Finetuning self supervised model

Hello Everyone,

I have a question regarding the use case that I am working on. So, my task is to train AlexNet in self-supervised manner first, by passing the rotated images of the CIFAR10 dataset, and train the model to predict the rotation

After that, I need to extract the features of the first two conv layer of the self-supervised model and use the features to train another model in supervised way on CIFAR10 dataset by just adding a fully connected layer on top of the first two conv layers extracted from self-supervised model. So, currently, I am saving the model parameters and loading the parameters to the Alexnet class. Then, passing the model as a parameter to another class(Alexnet_supervised). I am not sure if this is the correct approach for the same.

Model1 = Alexnet()

checkpoint = torch.load(‘best_model.pt’)

Model1.load_state_dict(checkpoint[‘model_state_dict’])

Model2 = Alexnet_supervised(Model1)

Could anyone help me with this?.

Thanks in advance.

I don’t know, how Alexnet_supervised is implemented, but assuming it’s using the first two layers of Model1 and adds a linear layer on top of it, your approach should be correct.

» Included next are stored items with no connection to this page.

DFT results

Crystal & Symmetry & Case & Functional & Density of states within about 0.2 eV of the Fermi energy [states/eV per atom] \\
\hline
CoNi3Ge2Si2 & P4mm & ε_[001] = +0.8%, uniaxial & PBE+rVV10L & 0.220 \\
Calculated properties

At the PBEsol level, ordered Mg0.25Zn0.75S0.75Se0.25 [Cm] shows an a-axis lattice constant of 14.37 angstrom, a cell parameter along the b axis of 3.890 angstrom, a lattice constant c of 6.726 angstrom, a calculated density of 3.942 g/cm^3, an average nearest-neighbor distance of 2.351 angstrom and a lattice angle β of the conventional cell of 117.5 °.

According to r2SCAN, AlIn3NAs3 [P3m1] has an a-axis lattice constant of 4.042 angstrom, a lattice constant c of 13.33 angstrom, a calculated density of 5.372 g/cm^3, an average nearest-neighbor distance of 2.403 angstrom and a maximum first-shell In–neighbour separation r_max of 2.656 angstrom.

Simulation summary

low-density a-InGaZnO₄ (ρ = 5.24 g/cm³), O atom (bonded to 2 Ga and 1 Zn; 2.81 Å from the defect) at an O vacancy holding one H (charge -1; as H on metal; the missing O was bonded to 2 In and 1 Zn; nearest metals In at 1.6 Å, In at 1.8 Å, Zn at 2.2 Å, Zn at 2.6 Å and In at 3.4 Å) | LAK on r2SCAN geometries (remark: such values missed their lab check; a learned potential made the glass; metals trap two of the electrons, and in HSE06 such forms are almost never as stable as charge +1; the sign means little, as η is near 1) | NQCC C_Q for ¹⁷O: 4.09 MHz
Task: estimate the DFT-r2SCAN result for HfZr2N2 (space group Immm).
Answer: density 8.966 g/cm³, mean distance to the nearest neighbour 2.256 Å, lattice constant a 3.239 Å, lattice constant b 4.532 Å, lattice constant c 9.813 Å and mean distance from the Zr site to its 4 nearest neighbours 2.270 Å

Task: estimate the DFT-PBEsol result for LaSeH (space group No. 187).
Answer: volume 19.1 Å³/atom

Q: What does WC give for the barium lead scandium oxide BaPb2Sc4O9 (space group No. 166)?
A: The mean electron mass is 0.35 m_e.

Task: estimate the PET-OMAD-S+D3(BJ) (machine-learned potential) result for K2MgI4 (space group Cmmm).
Answer: volume 41.5 Å³/atom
Crystal & Space group & Functional & Density of states within about 0.4 eV of the Fermi level [states/eV per atom] & Spin polarisation near the Fermi level [%] & Largest spin moment on one atom [μB] \\
\hline
VMoS$_4$ & P$\bar{3}$m1 & DFT (LDA) & 0.361 & -7.75 & 0.395 \\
With vdW-DF2, we obtain for BrCl (space group Cmcm) an enthalpy of formation of -0.14 eV per atom.
Calculations on BiSc(BO3)2 (space group R-3) with r2SCAN yield a net magnetic moment μ of 0.00 Bohr magnetons per atom.
Calculations on CrNaCs2Cl6 (space group #225) with time-dependent LDA yield a TDDFT principal electron energy-loss peak position of 22.4 eV.
With r2SCAN, we obtain for BaPbCl4 (space group Pmc21) a net magnetic moment μ of 0.00 Bohr magnetons per atom.
With r2SCAN+rVV10, we obtain for GaBi8B23S48 (space group #1) a low-frequency dielectric constant of 8.5.
With strained cells' stresses (r2SCAN+rVV10), we obtain for BeMgGeSe4 (space group #82) (temperature: 300, carriers: holes, doping: 19) a longitudinal elastic constant supplied to AMSET of 78 GPa.
Calculations on In2(NO2)Cl5 (space group P1) with HSE06 yield a computed band-gap energy of 4.40 eV.
Calculations on NaBrF4 (sodium tetrafluorobromate) (space group #140) with DD-r2SCANH with spin-orbit coupling yield a computed band-gap energy of 7.36 eV.
Calculations on SrZnOS (strontium zinc oxysulfide) (space group #186) with r2SCAN+rVV10 yield a volume per atom of 19.2 Å³ per atom.
With r2SCAN+rVV10, we obtain for Li6Al5H5 (space group R-3m) an enthalpy of formation of -0.29 eV per atom.
Calculations on NaCdPO4 (sodium cadmium phosphate) (space group #62) with r2SCAN+rVV10 yield a minimum optical phonon frequency at q = 0 of 66 1/cm and a highest Γ-point phonon frequency including LO–TO splitting of 1134 1/cm.
With r2SCAN, we obtain for CaTl2O2 (space group #164) a volume per atom of 19.6 Å³ per atom.
Calculations on Pb3In2Se3Cl2 (space group R3m) with HISS yield a band gap calculated with HISS of 0.76 eV and a computed difference between the lowest direct and fundamental band gaps (E_dir − Eg) in HISS of 0.06 eV.
Calculations on AgLuSe2 (space group #164) (temperature: 300, carriers: holes, doping: 19) with AMSET in r2SCAN with spin-orbit coupling yield a Seebeck coefficient calculated with AMSET at room temperature and a hole concentration of 10¹⁹ cm⁻³ of 169 μV/K.
Calculations on Mn2Ba2SbAsF2 (space group #129) with r2SCAN, averaged at 300 K yield an average hole effective mass of 0.58 m_0.
Calculations on YCoGa2 (space group Cmcm) (compare: mixture) with LDA against the same mixture yield a formation energy with respect to competing phases (LDA) of -52 meV/atom.
With a learned potential, Reuss's bound at 300 K, on a structure that the potential relaxed and DFT didn't, we obtain for Al5Ni3Mo4B4 (space group #47) a MLIP-predicted bulk modulus (Reuss average) at room temperature of 196.9 GPa.
Calculations on CeNF (space group #166) with r2SCAN+rVV10 yield a volume per atom of 14.3 Å³ per atom.
Calculations on Re2TaTi (space group #225) with r2SCAN yield an enthalpy of formation of -0.51 eV per atom.
Calculations on NaBaAlH6 (space group F-43m) with r2SCAN yield a r2SCAN-calculated ε_inf of 3.63.
With r2SCAN+D4, we obtain for SbOBr (space group P21) a net magnetic moment μ of 0.00 Bohr magnetons per atom.
With r2SCAN, we obtain for Ti3Sc2Ca3O12 (space group #230) a ρ_calc of 3.57 g cm⁻³ and a cohesive energy (E_coh) of 6.67 eV per atom.
With r2SCAN+D4, we obtain for NO2ClF2 (space group #2) a net magnetic moment μ of 0.00 Bohr magnetons per atom.
Calculations on SiS2-type beryllium chloride with r2SCAN+rVV10 yield a ρ_calc of 2.04 g cm⁻³, an energy relative to competing phases of 16 meV/atom and a cohesive energy (E_coh) of 3.86 eV per atom. In experiments on it, the density is 1.89 g/cm³ (α' (metastable, orthorhombic body-centred, SiS2 type), X-ray). In experiments on BeCl2 (phase not stated), the cohesive energy is 1058.1 kJ/mol (298 K, enthalpy of atomisation at 298.15 K).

Computed values

When hexagonal TiB2 (at 600 K) is calculated with r²SCAN (remark: metallic, and in good metals electrons carry most of the heat; by r2SCAN, their part is 110 W/(m K) at 300 K; the lattice part leaves out scattering by electrons, so may be too high), the κph is 57 W/m-K, the monoisotopic lattice thermal conductivity is 64 W/m-K, the κph with boundary scattering for 100 nm grains is 29 W/m-K, the lattice heat diffusivity is 14 mm²/s, the heat capacity at constant volume (Cv) is 4.15 MJ/(m³ K) and the heat-capacity-weighted anharmonic phonon linewidth as a percentage of frequency is 0.93. We ran HSE06 + SOC on conduction electrons in B2 RuSi and found that its Seebeck coefficient S at T = 900 K and doping concentration 1e+18 cm⁻³ is -14 μV K⁻¹, its Seebeck coefficient S at T = 900 K and doping concentration 1e+19 cm⁻³ is -14 μV K⁻¹, its Seebeck coefficient S at T = 900 K and doping concentration 1e+20 cm⁻³ is -14 μV K⁻¹ and its Seebeck coefficient S at T = 900 K and doping concentration 1e+21 cm⁻³ is -8 μV K⁻¹. When Pb2BiAuTe2S3 (Pmmn) (at 300 K) is calculated with r²SCAN+rVV10, the median mean free path (MFP) of heat-conducting phonons is 5.9 nm, the median velocity of the phonons responsible for heat conduction is 1.5 km/s and the median heat-carrier lifetime is 4.6 ps. We ran HSE06 + SOC on holes in Hf1 S5 Sr2 Zn1 (Cmc21) and found that its Seebeck coefficient S at T = 900 K and doping concentration 1e+18 cm⁻³ is 686 μV K⁻¹, its Seebeck coefficient S at T = 900 K and doping concentration 1e+19 cm⁻³ is 489 μV K⁻¹, its Seebeck coefficient S at T = 900 K and doping concentration 1e+20 cm⁻³ is 296 μV K⁻¹ and its Seebeck coefficient S at T = 900 K and doping concentration 1e+21 cm⁻³ is 130 μV K⁻¹. When O5 Sr3 Ti1 (I4/mcm) is calculated with r²SCAN (remark: has imaginary modes; without LO-TO splitting), the maximum zone-center phonon frequency (no LO-TO splitting) is 803 cm-1. When holes in Ba3 Hf1 O9 Sn2 (P-3m1) is calculated with HSE06 + SOC, the Seebeck coefficient S at T = 300 K and doping concentration 1e+18 cm⁻³ is 733 μV K⁻¹, the Seebeck coefficient S at T = 300 K and doping concentration 1e+19 cm⁻³ is 535 μV K⁻¹, the Seebeck coefficient S at T = 300 K and doping concentration 1e+20 cm⁻³ is 338 μV K⁻¹ and the Seebeck coefficient S at T = 300 K and doping concentration 1e+21 cm⁻³ is 149 μV K⁻¹. We ran r²SCAN+U and HSE06 on K11LiMn4O16 (I-42m) (remark: has imaginary modes) and found that its high-frequency dielectric constant is 2.76, its n is 1.66, its birefringence is 0.002, its normal-incidence reflectance below the band gap is 0.062, its electronic polarizability volume is 47.0 Å³ per formula unit and its max. polar LO freq. is 857 cm-1. When Ga2Al4O9 (P-3c1) is calculated with r²SCAN, the Ga phonon band center is 247 cm-1, the Al phonon band center is 427 cm-1 and the O phonon band center is 525 cm-1.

DFT results

compound  space group  case  theory  result
HgGa₄Sb₄Te  R3m  uniaxial strain ∥ [112̄0]: -1%  DFT (PBEsol)  volume 29.5 Å^3/atom
NaZr₂SbTe₂  R3̄m  -  BEEF-vdW  density of states within about 0.2 eV of the Fermi energy 0.395 states/eV per atom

Thank you @ptrblck, Yes I am doing exactly what you said. Using the first two layers of Model1 and adding a linear layer on top of it.
I have another question for the same use case. So, when I train my model for rotation prediction task with Adam optimizer, lr = 0.001, it gives less accuracy around 40%. But, if I change the learning rate to 0.0001, accuracy increases to 84%.
Is this normal for the model to behave like this or there is some bug in my code that I am not able to figure out?
Thanks in advance.

This might be expected, as a high learning rate wouldn’t allow the model to converge and the loss would get stuck at a particular level.
The first figure in e.g. this post is often used to illustrate this behavior.